Problem statement:
From the entries below, output the line with "A: The CBM depth below vacuum is 4.78 eV." and each following line up to and including the line with "A: The unit-cell", exactly as written.

┌─ Information shown

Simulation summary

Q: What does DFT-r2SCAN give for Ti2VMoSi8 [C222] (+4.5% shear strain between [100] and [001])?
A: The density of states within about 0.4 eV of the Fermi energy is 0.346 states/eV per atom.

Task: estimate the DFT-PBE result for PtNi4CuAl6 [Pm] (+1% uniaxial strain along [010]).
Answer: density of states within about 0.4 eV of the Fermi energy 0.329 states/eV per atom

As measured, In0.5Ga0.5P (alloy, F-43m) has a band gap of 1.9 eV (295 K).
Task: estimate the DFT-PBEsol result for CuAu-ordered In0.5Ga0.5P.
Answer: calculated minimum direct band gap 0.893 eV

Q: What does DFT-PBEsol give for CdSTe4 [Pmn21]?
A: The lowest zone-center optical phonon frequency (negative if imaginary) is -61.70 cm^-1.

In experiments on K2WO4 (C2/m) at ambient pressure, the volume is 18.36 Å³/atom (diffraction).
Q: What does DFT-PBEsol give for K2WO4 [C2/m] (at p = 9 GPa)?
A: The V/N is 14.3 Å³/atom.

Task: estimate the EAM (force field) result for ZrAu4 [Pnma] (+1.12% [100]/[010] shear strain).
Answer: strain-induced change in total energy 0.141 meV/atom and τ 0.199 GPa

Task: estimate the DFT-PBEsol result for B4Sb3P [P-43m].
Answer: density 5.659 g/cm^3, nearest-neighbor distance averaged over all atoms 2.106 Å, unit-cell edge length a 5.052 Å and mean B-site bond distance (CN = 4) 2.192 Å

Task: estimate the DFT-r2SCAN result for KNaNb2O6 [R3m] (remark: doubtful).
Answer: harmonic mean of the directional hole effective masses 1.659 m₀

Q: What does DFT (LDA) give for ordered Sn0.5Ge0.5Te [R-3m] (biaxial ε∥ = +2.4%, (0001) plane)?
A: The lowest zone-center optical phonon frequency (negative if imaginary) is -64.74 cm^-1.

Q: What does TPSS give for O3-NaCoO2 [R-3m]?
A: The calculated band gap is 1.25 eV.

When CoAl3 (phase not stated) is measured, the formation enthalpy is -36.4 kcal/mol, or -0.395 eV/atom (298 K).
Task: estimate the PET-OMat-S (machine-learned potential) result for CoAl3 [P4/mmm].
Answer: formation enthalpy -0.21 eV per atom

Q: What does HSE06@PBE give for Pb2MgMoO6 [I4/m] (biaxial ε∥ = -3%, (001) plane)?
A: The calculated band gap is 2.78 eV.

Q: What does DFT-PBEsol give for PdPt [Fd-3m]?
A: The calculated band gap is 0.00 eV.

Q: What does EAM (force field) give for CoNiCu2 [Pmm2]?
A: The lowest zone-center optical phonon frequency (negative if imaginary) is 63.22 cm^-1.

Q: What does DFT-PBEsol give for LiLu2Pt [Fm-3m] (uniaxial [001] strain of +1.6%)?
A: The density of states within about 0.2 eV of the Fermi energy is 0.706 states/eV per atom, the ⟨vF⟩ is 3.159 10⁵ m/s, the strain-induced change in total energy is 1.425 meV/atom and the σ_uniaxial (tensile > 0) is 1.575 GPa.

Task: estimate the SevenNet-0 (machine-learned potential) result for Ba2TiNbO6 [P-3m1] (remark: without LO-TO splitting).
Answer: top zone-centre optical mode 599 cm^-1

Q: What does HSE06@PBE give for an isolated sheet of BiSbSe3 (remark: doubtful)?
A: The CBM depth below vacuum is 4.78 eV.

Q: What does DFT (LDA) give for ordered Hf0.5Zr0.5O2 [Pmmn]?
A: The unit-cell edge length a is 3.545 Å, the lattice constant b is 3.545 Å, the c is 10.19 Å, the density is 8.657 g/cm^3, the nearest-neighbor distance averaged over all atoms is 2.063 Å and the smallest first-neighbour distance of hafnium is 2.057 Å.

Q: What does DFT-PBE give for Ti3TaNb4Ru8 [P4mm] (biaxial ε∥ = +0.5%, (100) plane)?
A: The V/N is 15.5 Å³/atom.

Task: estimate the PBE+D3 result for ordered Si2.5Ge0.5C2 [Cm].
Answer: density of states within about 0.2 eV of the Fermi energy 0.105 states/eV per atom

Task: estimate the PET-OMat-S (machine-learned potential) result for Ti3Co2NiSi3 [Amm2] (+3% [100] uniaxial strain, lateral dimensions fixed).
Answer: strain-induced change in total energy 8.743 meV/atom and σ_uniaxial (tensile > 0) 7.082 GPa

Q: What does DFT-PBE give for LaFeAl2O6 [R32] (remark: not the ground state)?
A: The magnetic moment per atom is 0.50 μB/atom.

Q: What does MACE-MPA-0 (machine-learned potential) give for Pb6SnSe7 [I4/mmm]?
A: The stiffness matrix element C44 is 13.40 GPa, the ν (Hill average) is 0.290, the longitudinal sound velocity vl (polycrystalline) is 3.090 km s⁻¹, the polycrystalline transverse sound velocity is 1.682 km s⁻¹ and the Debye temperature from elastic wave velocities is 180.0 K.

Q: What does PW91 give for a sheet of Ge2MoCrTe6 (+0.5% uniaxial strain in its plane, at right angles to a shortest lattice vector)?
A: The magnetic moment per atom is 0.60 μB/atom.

└─
┌─ Information shown

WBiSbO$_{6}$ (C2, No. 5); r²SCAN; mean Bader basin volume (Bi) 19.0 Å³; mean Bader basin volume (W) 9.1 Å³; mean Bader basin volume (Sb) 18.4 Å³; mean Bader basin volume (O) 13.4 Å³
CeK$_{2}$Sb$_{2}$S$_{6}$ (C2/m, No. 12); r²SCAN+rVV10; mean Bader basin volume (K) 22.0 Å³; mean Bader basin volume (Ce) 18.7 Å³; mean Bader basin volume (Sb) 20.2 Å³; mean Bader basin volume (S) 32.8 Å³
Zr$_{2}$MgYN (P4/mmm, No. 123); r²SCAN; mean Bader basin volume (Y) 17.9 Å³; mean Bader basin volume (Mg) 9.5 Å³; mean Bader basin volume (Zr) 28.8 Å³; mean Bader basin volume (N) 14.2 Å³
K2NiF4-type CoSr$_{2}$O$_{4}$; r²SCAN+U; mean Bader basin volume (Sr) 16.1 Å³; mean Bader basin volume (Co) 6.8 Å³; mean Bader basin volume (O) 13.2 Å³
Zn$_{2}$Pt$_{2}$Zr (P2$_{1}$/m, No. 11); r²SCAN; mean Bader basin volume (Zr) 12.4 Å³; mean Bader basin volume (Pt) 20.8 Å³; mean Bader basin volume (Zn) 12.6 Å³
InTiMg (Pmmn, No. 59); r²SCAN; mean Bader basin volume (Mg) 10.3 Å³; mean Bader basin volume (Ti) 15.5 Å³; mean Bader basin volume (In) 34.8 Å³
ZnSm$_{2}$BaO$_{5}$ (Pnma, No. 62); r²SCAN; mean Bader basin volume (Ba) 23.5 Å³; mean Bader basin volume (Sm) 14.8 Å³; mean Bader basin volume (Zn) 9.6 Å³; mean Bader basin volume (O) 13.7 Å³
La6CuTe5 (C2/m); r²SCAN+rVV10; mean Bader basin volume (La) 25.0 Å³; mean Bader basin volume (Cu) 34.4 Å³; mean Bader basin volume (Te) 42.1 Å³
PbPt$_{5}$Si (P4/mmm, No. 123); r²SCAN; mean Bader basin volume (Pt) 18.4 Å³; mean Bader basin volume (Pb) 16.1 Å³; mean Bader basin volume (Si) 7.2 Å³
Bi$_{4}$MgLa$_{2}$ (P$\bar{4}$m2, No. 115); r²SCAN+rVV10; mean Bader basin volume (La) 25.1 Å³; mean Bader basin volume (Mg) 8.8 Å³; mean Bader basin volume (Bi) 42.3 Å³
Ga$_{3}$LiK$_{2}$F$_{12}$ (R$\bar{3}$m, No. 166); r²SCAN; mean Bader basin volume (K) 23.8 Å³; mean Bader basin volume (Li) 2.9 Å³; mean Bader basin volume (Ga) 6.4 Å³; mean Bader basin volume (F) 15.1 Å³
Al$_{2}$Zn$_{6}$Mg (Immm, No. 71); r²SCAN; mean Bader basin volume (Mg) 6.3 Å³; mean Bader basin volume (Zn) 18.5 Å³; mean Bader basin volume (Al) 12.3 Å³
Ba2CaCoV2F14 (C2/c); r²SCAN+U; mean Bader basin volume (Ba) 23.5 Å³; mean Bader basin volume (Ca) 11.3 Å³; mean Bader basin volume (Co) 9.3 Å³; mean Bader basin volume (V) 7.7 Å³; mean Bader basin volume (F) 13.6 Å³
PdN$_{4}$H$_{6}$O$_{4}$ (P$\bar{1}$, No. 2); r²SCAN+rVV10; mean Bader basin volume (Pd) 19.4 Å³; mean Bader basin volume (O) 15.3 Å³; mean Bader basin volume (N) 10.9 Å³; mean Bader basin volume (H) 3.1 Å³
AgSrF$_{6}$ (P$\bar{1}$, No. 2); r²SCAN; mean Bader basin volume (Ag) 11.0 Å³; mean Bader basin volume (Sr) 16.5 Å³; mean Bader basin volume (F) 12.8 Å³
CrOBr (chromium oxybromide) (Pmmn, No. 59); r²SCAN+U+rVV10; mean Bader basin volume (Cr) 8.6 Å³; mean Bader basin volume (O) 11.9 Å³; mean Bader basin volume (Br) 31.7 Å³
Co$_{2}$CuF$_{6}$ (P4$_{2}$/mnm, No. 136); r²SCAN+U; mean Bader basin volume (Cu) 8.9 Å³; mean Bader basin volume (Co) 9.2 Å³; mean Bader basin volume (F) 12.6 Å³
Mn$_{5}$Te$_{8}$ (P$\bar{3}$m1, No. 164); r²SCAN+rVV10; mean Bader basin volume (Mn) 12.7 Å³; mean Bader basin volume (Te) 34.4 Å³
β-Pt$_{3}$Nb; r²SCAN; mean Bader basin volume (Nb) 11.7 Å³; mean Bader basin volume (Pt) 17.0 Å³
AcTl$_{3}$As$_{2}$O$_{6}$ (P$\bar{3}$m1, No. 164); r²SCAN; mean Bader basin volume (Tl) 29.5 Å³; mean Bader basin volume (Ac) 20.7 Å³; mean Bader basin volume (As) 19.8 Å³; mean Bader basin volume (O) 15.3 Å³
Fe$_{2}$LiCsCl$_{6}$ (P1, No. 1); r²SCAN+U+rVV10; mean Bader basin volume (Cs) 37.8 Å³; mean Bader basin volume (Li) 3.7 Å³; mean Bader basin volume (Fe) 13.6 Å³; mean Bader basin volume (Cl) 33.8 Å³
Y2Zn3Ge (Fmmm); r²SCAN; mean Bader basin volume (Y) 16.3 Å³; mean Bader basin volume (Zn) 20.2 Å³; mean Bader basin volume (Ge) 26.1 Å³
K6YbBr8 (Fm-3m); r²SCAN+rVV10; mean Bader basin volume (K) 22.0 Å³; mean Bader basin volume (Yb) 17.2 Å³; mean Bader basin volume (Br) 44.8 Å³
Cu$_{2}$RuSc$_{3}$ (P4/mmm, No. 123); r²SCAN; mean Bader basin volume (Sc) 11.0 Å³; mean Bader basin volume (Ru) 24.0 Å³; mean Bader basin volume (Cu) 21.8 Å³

└─

Expected answer:
A: The CBM depth below vacuum is 4.78 eV.

Q: What does DFT (LDA) give for ordered Hf0.5Zr0.5O2 [Pmmn]?
A: The unit-cell edge length a is 3.545 Å, the lattice constant b is 3.545 Å, the c is 10.19 Å, the density is 8.657 g/cm^3, the nearest-neighbor distance averaged over all atoms is 2.063 Å and the smallest first-neighbour distance of hafnium is 2.057 Å.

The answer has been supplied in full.